In another excellent essay from LARB’s new site, Morten Høi Jensen takes a close look at the work of Martin Amis to discuss the theme of masculinity, the arc of his oeuvre, the seductiveness of his distinct tone and the dangers of falling for it. For more on Amis, check out our expose of Invasion of the Space Invaders, the near-forgotten first work by Amis in which the young author details the gritty world of arcade gaming.
A couple months ago, I linked to a new Granta series in which authors select one of their own first sentences and recall how they came to it. This week, Patrick French explains the first sentence of a nonfiction piece titled “After the War” (available in Granta 125) by digging up an old photograph that shows how the Edwardian English were “stitched and machined into a grid of expectations.”

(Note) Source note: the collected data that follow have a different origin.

r²SCAN+rVV10 run on ScHf5N4 (space group No. 12) finished: magnetization M = 0.00 μ_B/atom
DFT (PBEsol) run on Heusler MgNi2In (space group No. 225) finished: crystallographic density D_x = 7.52 g/cm³, formation energy with respect to competing phases = 14 meV per atom, density of states at the Fermi energy = 0.57 per eV per atom
r²SCAN+rVV10 run on KLi3Al4Se6 (space group No. 12), (001) surface finished: γ_surf = 0.45 J m-2
r²SCAN+rVV10 run on LuIrBr (space group No. 164) finished: atomic volume = 25.6 A^3/atom
DFT (PBEsol) run on SrPdGa3 (space group No. 63), (101) surface finished: E_vac − E_F = 3.82 eV
r2SCAN meta-GGA run on TiPtSi (space group Pnma), interstitial F finished: binding energy of a single interstitial F atom = 1.04 eV, volume change on inserting one F atom = 9.0 Å3, M_tot(host cell + one F atom) − M_tot(host cell) = 0.00 μ_B
r2SCAN meta-GGA run on Ge3As2P (space group No. 12) finished: atomic volume = 24.1 A^3/atom
r2SCAN meta-GGA run on InF3 (space group No. 12), (001) surface finished: valence band maximum below the vacuum level = 10.47 eV
G0W0 from r²SCAN run on monoclinic ZrO2 (space group No. 14) finished: calculated difference between the direct and fundamental G0W0 band gaps without excitonic effects = 0.05 eV
r²SCAN+rVV10 run on SiSe (space group No. 36) finished: enthalpy of formation = -0.33 eV/atom
r2SCAN meta-GGA run on ZrGe2O6 (space group P-31m) finished: crystallographic density D_x = 5.85 g/cm³, formation energy with respect to competing phases = 32 meV per atom, atomisation energy per atom = 5.80 eV/atom
G0W0 from r²SCAN run on wakefieldite (YVO4) finished: calculated E_g^G₀W₀ = 5.20 eV; vs measured: optical gap 4.0 eV (approximate absorption edge)
r²SCAN+rVV10 run on Sc2Al (space group No. 194), (11-20) surface finished: γ_surf = 1.42 J m-2
r²SCAN+rVV10 run on GaGeSe3 (space group No. 162) finished: crystallographic density D_x = 5.30 g/cm³, formation energy with respect to competing phases = 69 meV per atom, atomisation energy per atom = 3.46 eV/atom
HSE06 hybrid DFT run on Ga14AlWO24 (space group P1) finished: calculated E_gap = 0.69 eV
DD-RSH-CAM run on MgSi16O32 (space group No. 10) finished: calculated E_gap = 5.19 eV
the study of a defect in HSE06 (with r²SCAN's lattice and size correction) run on Be2Ge2As3P (space group No. 5), As_Be finished: HSE06 depth of the defect's deepest level from the nearer band edge = 0.39 eV
r2SCAN meta-GGA run on LiCdGe (space group P21/c) finished: enthalpy of formation = -0.16 eV/atom
r2SCAN meta-GGA run on Hf4GaC2 (space group No. 194) finished: modulus of rigidity (G) = 96 GPa, modulus of elasticity = 238 GPa
HSE06 hybrid DFT run on CuZn3InS5 (space group No. 1) finished: calculated E_gap = 2.15 eV
r²SCAN+rVV10 run on Y2CSe (space group No. 166), (10-14) surface finished: γ_surf = 0.97 J m-2
derived from HSE06, and from the study of doping limits (r²SCAN, against HSE06's band edges) run on NaAlTe2 (space group No. 140) finished: energy difference between the n-type and p-type doping limits = 1.36 eV
r2SCAN meta-GGA run on Zr3Fe4Ge4 (space group No. 71) finished: modulus of rigidity (G) = 74 GPa, modulus of elasticity = 190 GPa
r²SCAN, from the Fermi surface run on YNiAl3 (space group Pnma) finished: average plasma frequency = 3.63 eV
r2SCAN meta-GGA run on NaBaSn (space group No. 44) finished: crystallographic density D_x = 4.39 g/cm³, formation energy with respect to competing phases = 38 meV per atom, atomisation energy per atom = 2.66 eV/atom
HSE06 hybrid DFT run on Ga4GeSb2Se (space group No. 121) finished: calculated E_gap = 0.72 eV
the study of adsorption in HSE06 (starting from r²SCAN's structures) run on Mg3Ni3MnO8 (space group No. 12), (10-1) surface, slab: large finished: adsorption energy E_ads of OH calculated with the HSE06 hybrid functional = -0.44 eV
r2SCAN meta-GGA run on stannite Cu2CdSnTe4 finished: enthalpy of formation = -0.27 eV/atom
r2SCAN meta-GGA run on Sr5Al3F19 (space group No. 87), (001) surface finished: γ_surf = 0.61 J m-2
band alignment (HSE06, as a correction to r²SCAN) run on Y3AlO6 (space group Cmc21), (110) surface, against: Si finished: HSE06 conduction-band discontinuity E_c − E_c(Si) = 4.27 eV, VBO relative to Si (HSE06, positive for a VBM below that of Si) = 0.66 eV, minimum band offset relative to silicon (HSE06) = 0.66 eV
r²SCAN+rVV10 run on BiAlTeO6 (space group No. 163), (0001) surface (remark: may be polar) finished: γ_surf = 2.55 J m-2
r2SCAN meta-GGA run on tetragonal NaNbO3 (space group P4/mbm) finished: enthalpy of formation = -2.73 eV/atom; vs measured: NaNbO3 (Pbcm): formation enthalpy -1315.9 kJ/mol (298 K)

Simulation summary

## Mn2NiZnAl4 in Pmmm
SevenNet-0 (machine-learned potential) results
remark: without LO-TO splitting
maximum zone-center phonon frequency (no LO-TO splitting): 381 cm^-1

## In2GaSb3 in P3m1, +1.5% biaxial strain in the (10-10) plane
WC results
electronic DOS in a window of about ±0.2 eV centered on the Fermi energy: 0.036 states/eV per atom

## KNaCoO2 in Cccm
PBE+U results
cell volume per atom: 15.4 A^3/atom

## Li4BN2Cl in P4/mmm
PET-OMAD-S (machine-learned potential) results
cell volume per atom: 16.8 A^3/atom

## Li2Sr6SbAsO12 in R-3, -0.8% biaxial strain in the (11-20) plane
RPBE+D3 results
calculated direct gap Eg,dir: 3.730 eV

## ordered In0.5Al0.5Bi in Pmmm, +1.8% shear strain between [001] and [100]
DFT-PBE results
calculated Eg: 0.00 eV

## HfNiSi in F-43m
SevenNet-0 (machine-learned potential) results
longitudinal sound velocity vl (polycrystalline): 4.855 km/s
shear sound speed (polycrystalline): 2.236 km/s
θD from the mean sound velocity: 295.8 K

## Hf2S3Te in P3m1
DFT-PBEsol results
remark: doubtful: it includes the strain energy of another functional's geometry
E_form: -1.20 eV per atom

## ordered SnS0.5Se0.5 in Pmc21
r2SCAN+rVV10 results
mass density: 5.574 g/cm³
mean NN distance: 2.662 Å
cell length a: 4.034 Å
cell parameter along the b axis: 4.538 Å
lattice parameter c: 11.34 Å
avg. NN distance at the Sn site (3 neighbors): 2.703 Å

## GaAlAsSb in R3m, -2% biaxial strain in the (10-10) plane
PET-MAD-S 1.6 (machine-learned potential) results
lowest Γ-point phonon frequency excluding acoustic modes (imaginary reported as negative): 55.23 cm^-1

## ordered AlSe0.5S0.5 in P63mc
PET-OMat-S+D3(BJ) (machine-learned potential) results
elastic stiffness constant C44: 8.77 GPa
ν_VRH: 0.256

## Ni3Pt in P-6m2
WC results
net spin moment: 0.60 μB/atom
experiment: Ni0.75Pt0.25 (alloy): saturation moment per atom = 0.44 μB

## CaZn2As2 in P-3m1
PBE+D3(BJ) results
cell volume per atom: 20.3 A^3/atom
experiment: volume = 21.03 Å³/atom (diffraction)

## CdLiBi in P4/nmm
DFT-PBEsol results
compression modulus: 41 GPa

## cubic PbZrO3 in Pm-3m
HSE03 results
calculated Eg: 3.29 eV

## ordered Ta0.5Nb0.5N in Pmm2
SCAN results
electronic DOS in a window of about ±0.2 eV centered on the Fermi energy: 0.044 states/eV per atom

## Al4C2Ge in R3m, at 6 GPa
DFT (LDA) results
remark: doubtful: the k-mesh, or the interpolation on it, may be too coarse
Fermi-level density of states: 0.270 states/eV per atom

## BiGa2AlP4 in Pm
PET-OMat-S (machine-learned potential) results
E_form: -0.19 eV per atom

## Rb3NbO8 in I-42m, -1.5% biaxial strain in the (100) plane
MACE-MPA-0 (machine-learned potential) results
E_strained − E_unstrained: 1.783 meV atom⁻¹
half-trace of the in-plane stress tensor (compression negative): -1.097 GPa

## Rb6KMnAs4 in Pmn21
DFT-PBE results
maximum local spin moment: 2.570 μB

## Ti4CN3 in C2/m, -2% biaxial strain in the (010) plane
DFT-PBE results
cell volume per atom: 9.4 A^3/atom

## ordered Ga0.5Al0.5N in R3m
PET-OMat-S (machine-learned potential) results
remark: without LO-TO splitting
maximum zone-center phonon frequency (no LO-TO splitting): 693 cm^-1

## MoRu in P-6m2, -0.8% biaxial strain in the (0001) plane
DFT-PBEsol results
remark: without LO-TO splitting
maximum zone-center phonon frequency (no LO-TO splitting): 163 cm^-1

## cubic perovskite LaAlO3
DFT (LDA) results
relative total energy (I4/mcm phase taken as zero): 3.35 meV atom⁻¹

## ordered Sn0.5Ge0.5HfO4 in Cmm2
DFT-PBE results
cell volume per atom: 12.0 A^3/atom

## 2H-SiC in P63mc, started as wurtzite
GFN1-xTB (tight binding) results
relative total energy (P3m1 phase taken as zero): 22.90 meV atom⁻¹

## CaIn2AsP in P63mc
SevenNet-0 (machine-learned potential) results
E_form: -0.60 eV per atom

## SnPt2S6 in P-31m, -2% biaxial strain in the (0001) plane
DFT (LDA) results
remark: doubtful
reciprocal of the direction-averaged inverse hole effective mass: 0.878 m_e

## ordered In0.75Ga0.25Se in Cm, +3.6% uniaxial strain along [010], other dimensions held
PBE+D3(BJ) results
mean NN distance: 2.603 Å
minimum first-shell coordination distance d_min of Se: 2.491 Å
distance from Se to its farthest first-shell neighbor: 2.690 Å

## La2TiMnS6 in Fm-3m
DFT-PBEsol results
cell volume per atom: 19.4 A^3/atom

## ordered PbZr0.5Hf0.5O3 in P4mm
DFT-PBE results
calculated Eg: 2.25 eV

## C in Fd-3m, +3% uniaxial strain along [001]
PBEsol0 results
calculated direct gap Eg,dir: 7.403 eV
experiment: unstrained C (diamond, Fd-3m): smallest direct gap = 7.4 eV (298 K)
Within r2SCAN+D4, BaSrBiBr in R-3m (remark: doubtful) is found to have a reciprocal of the direction-averaged inverse hole effective mass of 2.861 m0.

LiSiNO in Pmmn was studied in HSE (remark: doubtful), where its reciprocal of the direction-averaged inverse hole effective mass equals 0.671 m0.

Within optB88-vdW, AgCuAl2Te4 in I-42m is found to have a reciprocal of the direction-averaged inverse hole effective mass of 0.198 m0.

SrMgC2O6 in R-3 was studied in PBEsol+D3(BJ) (remark: doubtful), where its reciprocal of the direction-averaged inverse hole effective mass equals 3.736 m0.

NaCaP in F-43m was studied in SCAN (remark: doubtful), where its reciprocal of the direction-averaged inverse hole effective mass equals 3.219 m0.

CdCN2 in I-42d was studied in r²SCAN, where its reciprocal of the direction-averaged inverse hole effective mass equals 1.707 m0.

ordered Hg0.2Zn0.8Se0.6Te0.4 in Imm2 was studied in MVS (remark: doubtful), where its reciprocal of the direction-averaged inverse hole effective mass equals 0.367 m0.

BaCdS2 in R-3m was studied in rMS-RPBEl, where its reciprocal of the direction-averaged inverse hole effective mass equals 1.049 m0.

Within r²SCAN, RbNa2H3 in Immm is found to have a reciprocal of the direction-averaged inverse hole effective mass of 1.748 m0.

Within r²SCAN, ordered RaBe2As0.5P1.5 in Amm2 is found to have a reciprocal of the direction-averaged inverse hole effective mass of 0.254 m0, a maximum phonon frequency at Γ (simulation cell) of 557.8 cm⁻¹ and a RaBe2P2–RaBe2As2 mixing energy (I4/mmm endmembers as reference) of 1.962 meV/atom.

Ca2LaBiO6 in R-3 was studied in HISS (remark: doubtful), where its reciprocal of the direction-averaged inverse hole effective mass equals 1.221 m0.

Within r²SCAN, BeCdSn2Sb4 in I-4 (remark: doubtful: the gap is so narrow that the bands may be inverted) is found to have a reciprocal of the direction-averaged inverse hole effective mass of 0.066 m0.

Within sX-LDA, In2Ga2P3Sb in Cmm2 is found to have a reciprocal of the direction-averaged inverse hole effective mass of 0.121 m0.

Within vdW-DF2, Ag2Bi2O2SSe in P4mm (remark: doubtful) is found to have a reciprocal of the direction-averaged inverse hole effective mass of 0.675 m0.

Ca2SeS2 in C2/m was studied in rMGGAC, where its reciprocal of the direction-averaged inverse hole effective mass equals 0.640 m0.

Within GGA-PBEsol, ordered Na0.5Li0.5SnCl3 in R3 is found to have a reciprocal of the direction-averaged inverse hole effective mass of 1.649 m0, a Hill shear modulus of 4.88 GPa, a polycrystalline Young's modulus (Hill) of 13.29 GPa, an elastic stiffness coefficient c11 of 24.44 GPa and an elastic stiffness coefficient c12 of 17.45 GPa.

Within HLE16, AuSbO4 in I-4 (remark: doubtful) is found to have a reciprocal of the direction-averaged inverse hole effective mass of 3.161 m0.

Within r²SCAN, GePtS3Se in C2/m is found to have a reciprocal of the direction-averaged inverse hole effective mass of 0.603 m0.

Within r²SCAN, ordered AlAs0.5Sb0.5 in R3m is found to have a reciprocal of the direction-averaged inverse hole effective mass of 0.256 m0.

Within r²SCAN, NaLuTe2 in P-3m1 is found to have a reciprocal of the direction-averaged inverse hole effective mass of 0.316 m0.

Within r²SCAN, Ag2TaAsO6 in P-1 is found to have a reciprocal of the direction-averaged inverse hole effective mass of 2.700 m0.

Within r2SCAN+D3(BJ), CoZnI3Br in P1 (remark: doubtful) is found to have a reciprocal of the direction-averaged inverse hole effective mass of 2.999 m0.

Cu2ZnBr4 in I-42m was studied in r2SCAN+D3(BJ), where its reciprocal of the direction-averaged inverse hole effective mass equals 1.131 m0.

Within SCAN+rVV10, LaYPd2O5 in Pm (remark: doubtful) is found to have a reciprocal of the direction-averaged inverse hole effective mass of 4.288 m0.

In2MnCdF6 in Fm-3m was studied in HSE (remark: not the ground state; doubtful), where its reciprocal of the direction-averaged inverse hole effective mass equals 1.645 m0.

Ti2Pt2TlSb in I-42d was studied in DFT-LDA, where its reciprocal of the direction-averaged inverse hole effective mass equals 0.723 m0.

Rb2SnMg2Te4 in C2/m was studied in GGA-PBEsol, where its reciprocal of the direction-averaged inverse hole effective mass equals 0.641 m0, its Hill shear modulus equals 11.84 GPa, its polycrystalline Young's modulus (Hill) equals 29.83 GPa, its Poisson's ratio (Voigt–Reuss–Hill average) equals 0.260 and its polycrystalline longitudinal sound velocity equals 2.860 km/s.

In7PAs6 in R3m was studied in r2SCAN+D4 (remark: doubtful: the gap is so narrow that the bands may be inverted), where its reciprocal of the direction-averaged inverse hole effective mass equals 0.052 m0.

Within BLYP+D3(BJ), BiAsSe3 in R3m (remark: doubtful: the gap is so narrow that the bands may be inverted) is found to have a reciprocal of the direction-averaged inverse hole effective mass of 0.252 m0.

Within GGA-PBEsol, HgBe2SSe2 in P3m1 is found to have a reciprocal of the direction-averaged inverse hole effective mass of 0.282 m0, a Hill shear modulus of 32.41 GPa, a polycrystalline Young's modulus (Hill) of 83.93 GPa, an elastic stiffness coefficient c11 of 103.2 GPa and an elastic stiffness coefficient c12 of 39.37 GPa.

Within GGA-PBEsol, Ca2SiO4 in Fddd (remark: doubtful) is found to have a reciprocal of the direction-averaged inverse hole effective mass of 1.579 m0.

Ba4OSe3 in R-3m was studied in DFT-LDA, where its reciprocal of the direction-averaged inverse hole effective mass equals 0.508 m0.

DFT results

According to HSE06+SOC, electron carriers in γ-anhydrous calcium sulfate [P6₄22] has a Seebeck coefficient at 600 K (doping 1e+18 per cm³) of -524 μV/K, a Seebeck coefficient at 600 K (doping 1e+19 per cm³) of -328 μV/K and a Seebeck coefficient at 600 K (doping 1e+20 per cm³) of -147 μV/K.
At the r2SCAN+SOC level, holes in Mg3ZnO4 [Pm-3m] shows a Seebeck coefficient at 600 K (doping 1e+18 per cm³) of 747 μV/K, a Seebeck coefficient at 600 K (doping 1e+19 per cm³) of 549 μV/K, a Seebeck coefficient at 600 K (doping 1e+20 per cm³) of 350 μV/K and a Seebeck coefficient at 600 K (doping 1e+21 per cm³) of 153 μV/K.
At the r2SCAN+SOC level, electron carriers in BO₃SbSr₃ [P6₃/mmc] shows a Seebeck coefficient at 600 K (doping 1e+18 per cm³) of -683 μV/K, a Seebeck coefficient at 600 K (doping 1e+19 per cm³) of -485 μV/K, a Seebeck coefficient at 600 K (doping 1e+20 per cm³) of -291 μV/K and a Seebeck coefficient at 600 K (doping 1e+21 per cm³) of -126 μV/K.
At the HSE06+SOC level, electron carriers in MgO₆PdSr₃ [R-3c] (remark: The electrons are so heavy that they may hop rather than move in bands, which the calculation assumes) shows a Seebeck coefficient at 600 K (doping 1e+18 per cm³) of -869 μV/K, a Seebeck coefficient at 600 K (doping 1e+19 per cm³) of -671 μV/K, a Seebeck coefficient at 600 K (doping 1e+20 per cm³) of -472 μV/K and a Seebeck coefficient at 600 K (doping 1e+21 per cm³) of -273 μV/K.
According to HSE06+SOC, electron carriers in CsCl-type lead monosulfide has a Seebeck coefficient at 600 K (doping 1e+18 per cm³) of 71 μV/K, a Seebeck coefficient at 600 K (doping 1e+19 per cm³) of 71 μV/K, a Seebeck coefficient at 600 K (doping 1e+20 per cm³) of 69 μV/K and a Seebeck coefficient at 600 K (doping 1e+21 per cm³) of 1 μV/K.
According to r2SCAN+SOC, mobile holes (h⁺) in Al₂Ca₃Si₂ [Immm] (remark: The undoped crystal's own electrons and holes change the coefficient by 10 μV/K or more up to 10²¹ per cm³ at 300 K, up to 10²¹ at 600 K and up to 10²¹ at 900 K, and the second set's often at heavier doping and lower temperature too. Those values, of which some even have their sign reversed, hang on the overlap, and on giving electrons and holes the same relaxation time. r2SCAN can close a real gap. HSE06 gives these bands no gap) has a Seebeck coefficient at 600 K (doping 1e+18 per cm³) of -2 μV/K, a Seebeck coefficient at 600 K (doping 1e+19 per cm³) of -2 μV/K, a Seebeck coefficient at 600 K (doping 1e+20 per cm³) of -2 μV/K and a Seebeck coefficient at 600 K (doping 1e+21 per cm³) of -6 μV/K.
According to r2SCAN+SOC, electron carriers in brownmillerite In₂O₅Sr₂ [Ima2] has a Seebeck coefficient at 600 K (doping 1e+18 per cm³) of -440 μV/K, a Seebeck coefficient at 600 K (doping 1e+19 per cm³) of -247 μV/K and a Seebeck coefficient at 600 K (doping 1e+20 per cm³) of -90 μV/K.
At the HSE06+SOC level, mobile holes (h⁺) in caesium dihydrogen phosphate [P2₁] (remark: The holes are so heavy that they may hop rather than move in bands, which the calculation assumes) shows a Seebeck coefficient at 600 K (doping 1e+18 per cm³) of 800 μV/K, a Seebeck coefficient at 600 K (doping 1e+19 per cm³) of 601 μV/K, a Seebeck coefficient at 600 K (doping 1e+20 per cm³) of 402 μV/K and a Seebeck coefficient at 600 K (doping 1e+21 per cm³) of 202 μV/K.
At the r2SCAN+SOC level, electron carriers in beta-BaMo₂O₉Te (remark: The electrons are so heavy that they may hop rather than move in bands, which the calculation assumes) shows a Seebeck coefficient at 600 K (doping 1e+18 per cm³) of -812 μV/K, a Seebeck coefficient at 600 K (doping 1e+19 per cm³) of -613 μV/K, a Seebeck coefficient at 600 K (doping 1e+20 per cm³) of -414 μV/K and a Seebeck coefficient at 600 K (doping 1e+21 per cm³) of -212 μV/K.
According to HSE06+SOC, mobile holes (h⁺) in lanthanum orthovanadate [P2₁/c] has a Seebeck coefficient at 600 K (doping 1e+18 per cm³) of 758 μV/K, a Seebeck coefficient at 600 K (doping 1e+19 per cm³) of 560 μV/K, a Seebeck coefficient at 600 K (doping 1e+20 per cm³) of 362 μV/K and a Seebeck coefficient at 600 K (doping 1e+21 per cm³) of 173 μV/K.
According to r2SCAN+SOC, holes in BiAsSe3 [P21/m] (remark: The undoped crystal's own electrons and holes change the coefficient by 10 μV/K or more up to 10¹⁹ per cm³ at 600 K and up to 10²⁰ at 900 K, and the second set's often at heavier doping and lower temperature too. Those values hang on the gap, and on giving electrons and holes the same relaxation time. r2SCAN usually makes a gap too narrow. HSE06 gives these bands a gap of 0.67 eV) has a Seebeck coefficient at 600 K (doping 1e+18 per cm³) of 182 μV/K, a Seebeck coefficient at 600 K (doping 1e+19 per cm³) of 420 μV/K, a Seebeck coefficient at 600 K (doping 1e+20 per cm³) of 246 μV/K and a Seebeck coefficient at 600 K (doping 1e+21 per cm³) of 91 μV/K.
According to HSE06+SOC, electron carriers in O₁₁PbTa₂V₂ [R-3m] has a Seebeck coefficient at 600 K (doping 1e+18 per cm³) of -648 μV/K, a Seebeck coefficient at 600 K (doping 1e+19 per cm³) of -452 μV/K, a Seebeck coefficient at 600 K (doping 1e+20 per cm³) of -266 μV/K and a Seebeck coefficient at 600 K (doping 1e+21 per cm³) of -135 μV/K.
According to r2SCAN+SOC, mobile holes (h⁺) in F₅InSr [C2/c] (remark: The holes are so heavy that they may hop rather than move in bands, which the calculation assumes) has a Seebeck coefficient at 600 K (doping 1e+18 per cm³) of 877 μV/K, a Seebeck coefficient at 600 K (doping 1e+19 per cm³) of 679 μV/K, a Seebeck coefficient at 600 K (doping 1e+20 per cm³) of 481 μV/K and a Seebeck coefficient at 600 K (doping 1e+21 per cm³) of 283 μV/K.
At the r2SCAN+SOC level, electrons in BaSb3 [C2/m] (remark: The undoped crystal's own electrons and holes change the coefficient by 10 μV/K or more up to 10²⁰ per cm³ at 300 K, up to 10²¹ at 600 K and up to 10²¹ at 900 K, and the second set's often at heavier doping and lower temperature too. Those values, of which some even have their sign reversed, hang on the overlap, and on giving electrons and holes the same relaxation time. r2SCAN can close a real gap. HSE06 gives these bands no gap) shows a Seebeck coefficient at 600 K (doping 1e+18 per cm³) of -3 μV/K, a Seebeck coefficient at 600 K (doping 1e+19 per cm³) of -3 μV/K, a Seebeck coefficient at 600 K (doping 1e+20 per cm³) of -7 μV/K and a Seebeck coefficient at 600 K (doping 1e+21 per cm³) of -44 μV/K.
At the r2SCAN+SOC level, electron carriers in silver indium tungsten oxide [P2/c] shows a Seebeck coefficient at 600 K (doping 1e+18 per cm³) of -793 μV/K, a Seebeck coefficient at 600 K (doping 1e+19 per cm³) of -594 μV/K, a Seebeck coefficient at 600 K (doping 1e+20 per cm³) of -396 μV/K and a Seebeck coefficient at 600 K (doping 1e+21 per cm³) of -199 μV/K.
According to HSE06+SOC, electron carriers in cubic strontium disilicide has a Seebeck coefficient at 600 K (doping 1e+18 per cm³) of 92 μV/K, a Seebeck coefficient at 600 K (doping 1e+19 per cm³) of 84 μV/K, a Seebeck coefficient at 600 K (doping 1e+20 per cm³) of -16 μV/K and a Seebeck coefficient at 600 K (doping 1e+21 per cm³) of -91 μV/K.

New York Times travel editor Monica Drake recounts visiting Antigua after reading Jamaica Kincaid’s A Small Place—a sharp critique of tourism and the colonialist narrative around the island. As she puts it, “For all the drama of its history, […] the beauty of the place, the very thing that bewitches its tourists, renders it a time capsule to its residents.”
Recommended reading: elderly sisters contend with the youngest dying, in a quietly wry new story by Allegra Goodman at the New Yorker. “She pretended to sleep, and then she really did drop off. When she woke, her sisters were hovering over her. Some of us have overstayed our welcome, Jeanne thought. And then, with sudden shock, No: I’m the one. That would be me.”